The benchmark study compared online tools for nonprofits that are being used to drive donations. When analyzing email campaigns and more social network-based efforts, social media channels are demonstrating a growing impact on nonprofit success in the digital landscape. The study revealed:
- Online revenue increased 21 percent year-over-year thanks in part to a 20 percent jump in number of gifts collected
- For every 1,000 email subscribers, nonprofits are also tallying 149 Facebook fans, 53 Twitter followers and 29 mobile subscribers on average
- Facebook fans increased 46 percent since last year, while Twitter followers jumped 264 percent
As more nonprofits seek to expand their reach into new markets and countries, the use of online and social tools is driving awareness at minimal costs.
Beware of dark social traffic
Nonprofit Quarterly reported many nonprofits, like businesses, are looking to social media to increase online engagement with donors without increasing budgets. Data analytics can be used to track viewers on social media pages, online donation pages and other digital landscapes to determine which messages and links are being viewed and what efforts are falling short of expectations.
There are different types of website and social media traffic from potential donors that nonprofits should be aware of.
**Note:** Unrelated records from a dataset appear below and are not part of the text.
First-principles data

A (121) slab of Sr3MgGe2 [Ibam, No. 72] (terminated by Sr over Sr, from the bulk band edges) was studied in HSE06, where its ionization energy equals 2.3 eV.
A (001) slab of Li4Ca2MgSi2N6 [C2/m, No. 12] (terminated by Li2Si over N, from the bulk band edges) was studied in r²SCAN, where its ionization energy equals 3.6 eV.
The (201) surface of Sr2ZrTe4 [Pbam] (ending in Sr over Te, from the bulk band edges) was studied in r2SCAN+rVV10, where its ionization energy equals 4.1 eV.
Within r²SCAN, a (100) slab of Li3PO4 [Pnma, No. 62] (terminated by Li2O2 over PO, from the bulk band edges) is found to have an ionization energy of 6.5 eV.
A (010) slab of alpha-UO2(OH)2 (terminated by OH over O, from the bulk band edges) was studied in r2SCAN+rVV10, where its ionization energy equals 6.9 eV.
A (100) slab of BaLa2PdO5 [P4/mbm, No. 127] (terminated by La over 2 O, from the bulk band edges) was studied in HSE06, where its ionization energy equals 4.5 eV.
Within HSE06, a (001) slab of SbOF3 [P-1, No. 2] (terminated by F over F and SbF, from the bulk band edges) is found to have an ionization energy of 11.2 eV.
Within HSE06, the (001) surface of C10H8N6Se2Zn [Cmce] (ending in Se over C, N (out of C2N3) and Zn, from the bulk band edges) is found to have an ionization energy of 7.8 eV.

r²SCAN+rVV10 predicts that the reaction Cl* + H* → HCl(g) (recombinative desorption) at two neighbouring top atoms (Si-Cl and Si-H) on otherwise H-covered Si(111) (1.15 nm² cell) has a zero-point correction to the reaction energy (to the separated products) of -0.08 eV.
DFT (r2SCAN) predicts that a V_Al (q = 0) center (site 2 of 3) in Al5Mo [P6322] (48-atom supercell) (remark: doubtful) has a density of states N(E) averaged over approximately EF ± 0.4 eV of 0.255 states/eV per atom. vdW-DF-cx predicts that Mo3SeTe7W [Pm] has a density of states N(E) averaged over approximately EF ± 0.4 eV of 0.348 states/eV per atom. vdW-DF-C09 predicts that a V_B (q = 0) center in AlB2-type titanium diboride [P6/mmm] (24-atom supercell) has a density of states N(E) averaged over approximately EF ± 0.4 eV of 0.271 states/eV per atom. DFT (r2SCAN) predicts that rock-salt tin monophosphide (remark: doubtful) has a density of states N(E) averaged over approximately EF ± 0.4 eV of 0.291 states/eV per atom. DFT (PBEsol) gives a Pb_In center (next to 4 Sb) in AsGa4In2Sb5 [Pm] (1 in every 4 substituted) a density of states N(E) averaged over approximately EF ± 0.4 eV of 0.142 states/eV per atom. DFT (PBEsol) gives HfTaC2 [P4/mmm] a density of states N(E) averaged over approximately EF ± 0.4 eV of 0.238 states/eV per atom. DFT (PBEsol) gives N3Ti2Zr [C2/m] a density of states N(E) averaged over approximately EF ± 0.4 eV of 0.389 states/eV per atom. DFT (PBEsol) predicts that a neutral Al-on-Ga antisite (site 1 of 3) in AlGa3N2P2 [P3m1] (under +2.4% of biaxial strain in the (0001) plane, 32-atom cell) has a density of states N(E) averaged over approximately EF ± 0.4 eV of 0.070 states/eV per atom.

Some viewers may reach an online donation page after typing in the cause to a search engine such as Google or Bing. This is known as organic traffic. There is also traffic derived from links shared on social media channels, as well as direct traffic that stems from a viewer typing a website into the address bar already knowing where they want to end up.
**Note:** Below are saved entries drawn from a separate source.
Computed values

| Crystal | Space group | Theory | Result |
|---|---|---|---|
| monoclinic Sc₂RuGa₂ | C2/m | r²SCAN | Ga 4p electron count per atom (filled states) 2.4; band center ε_4p − EF of occupied Ga states -2.56 eV |
| tetragonal Na₂BeGeTe₄ | I4̄ | r2SCAN+rVV10 | Ge 4s electron count per atom (filled states) 1.4; occupied Ge 4s band centre relative to the VBM -9.15 eV; Ge 4p electron count per atom (filled states) 2.5; Te 5s electron count per atom (filled states) 1.7; occupied Te 5s band centre relative to the VBM -10.67 eV; Te 5p electron count per atom (filled states) 4.5 |
| tetragonal V₄MoRh₅ | P4/mmm | r²SCAN | V 3d electron count per atom (filled states) 3.8; band center ε_3d − EF of occupied V states -2.06 eV; Mo 4d electron count per atom (filled states) 5.2; band center ε_4d − EF of occupied Mo states -2.79 eV; Rh 4d electron count per atom (filled states) 8.2; band center ε_4d − EF of occupied Rh states -3.25 eV |
| V2Rh9Zn | P4/mmm | r²SCAN | V 3d electron count per atom (filled states) 3.7; band center ε_3d − EF of occupied V states -2.38 eV; Rh 4d electron count per atom (filled states) 8.2; band center ε_4d − EF of occupied Rh states -2.97 eV; Zn 3d electron count per atom (filled states) 10; band center ε_3d − EF of occupied Zn states -7.06 eV |
| tetragonal TiCrPd₁₄ | P4/mmm | r²SCAN | Ti 3d electron count per atom (filled states) 2.6; band center ε_3d − EF of occupied Ti states -2.66 eV; Cr 3d electron count per atom (filled states) 4.8; band center ε_3d − EF of occupied Cr states -1.82 eV; Pd 4d electron count per atom (filled states) 9.3; band center ε_4d − EF of occupied Pd states -2.69 eV |
| tetragonal Mg₂Cu₂AgZn₅ | P4/mbm | r²SCAN | Cu 3d electron count per atom (filled states) 9.8; band center ε_3d − EF of occupied Cu states -3.67 eV; Ag 4d electron count per atom (filled states) 9.9; band center ε_4d − EF of occupied Ag states -5.34 eV; Zn 3d electron count per atom (filled states) 10; band center ε_3d − EF of occupied Zn states -7.75 eV |
| Hf2Ni | I4/mcm | r²SCAN | Hf 5d electron count per atom (filled states) 3.1; band center ε_5d − EF of occupied Hf states -1.76 eV; Ni 3d electron count per atom (filled states) 8.8; band center ε_3d − EF of occupied Ni states -2.45 eV |
| triclinic ZnInF₅·7H₂O | P1̄ | r2SCAN+rVV10 | O 2p electron count per atom (filled states) 5.1; occupied O 2p band centre relative to the VBM -3.49 eV; H 1s electron count per atom (filled states) 0.3; occupied H 1s band centre relative to the VBM -6.52 eV; F 2p electron count per atom (filled states) 5.6; occupied F 2p band centre relative to the VBM -2.47 eV |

The Atlantic labeled almost all direct traffic as dark social traffic, as the website has been suggested to or read by the viewer seeking more information. A more elaborate link to another page on the nonprofit website, however, is longer and usually not typed into address bars from memory. This traffic is more likely the result of a link being shared with the viewer by the nonprofit or a friend or family member wanting to provide him or her with information. These sources of traffic are considered more social in that they may utilize email or social media channels to share the links online, rather than have someone type in the link after reading it or being told about it in general.
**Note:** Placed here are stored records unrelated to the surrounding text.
crystal  symmetry  system  method  remark  result
orthorhombic Co1 Ni5  Cmmm  -  TM  -  DOS within ~0.2 eV of EF 1.200 states/eV per atom; near-EF spin polarization -74.65 %; maximum spin magnetic moment on a single atom 1.761 Bohr magnetons
orthorhombic Cd1 O4 Pb2 Zn1  Imm2  at 7.5 GPa  HSE06  -  atomic volume 15.5 Å³ per atom
cubic Ni2 O4 Ti1  Fd3̄m  -  PBEsol  -  directionally averaged hole effective mass (harmonic mean) 1.680 mₑ; maximum spin magnetic moment on a single atom 1.497 Bohr magnetons
Sr2RuAlSe6  Fm-3m  -  PBEsol+SOC  -  DOS within ~0.2 eV of EF 0.910 states/eV per atom; maximum spin magnetic moment on a single atom 0.710 Bohr magnetons; largest magnitude of the atomic orbital moment μL 0.007 Bohr magnetons
Cr3Fe  P63/mmc  -  RPA@r²SCAN  doubtful: it includes the strain energy of another functional's geometry  heat of formation 0.34 eV/atom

The more social links being shared by a nonprofit, the more visibility it may have online. Social links offer specific insights or content pertaining to an idea or concept, such as a blog post or video footage discussing a campaign. The specific content offers particular value to the viewer and is more likely to be shared. The standard link to the organization's home page, however, does not pinpoint key content pieces and is less likely to be shared with others. Make sure to send out links to specific parts of the website to increase sharing potential and drive traffic.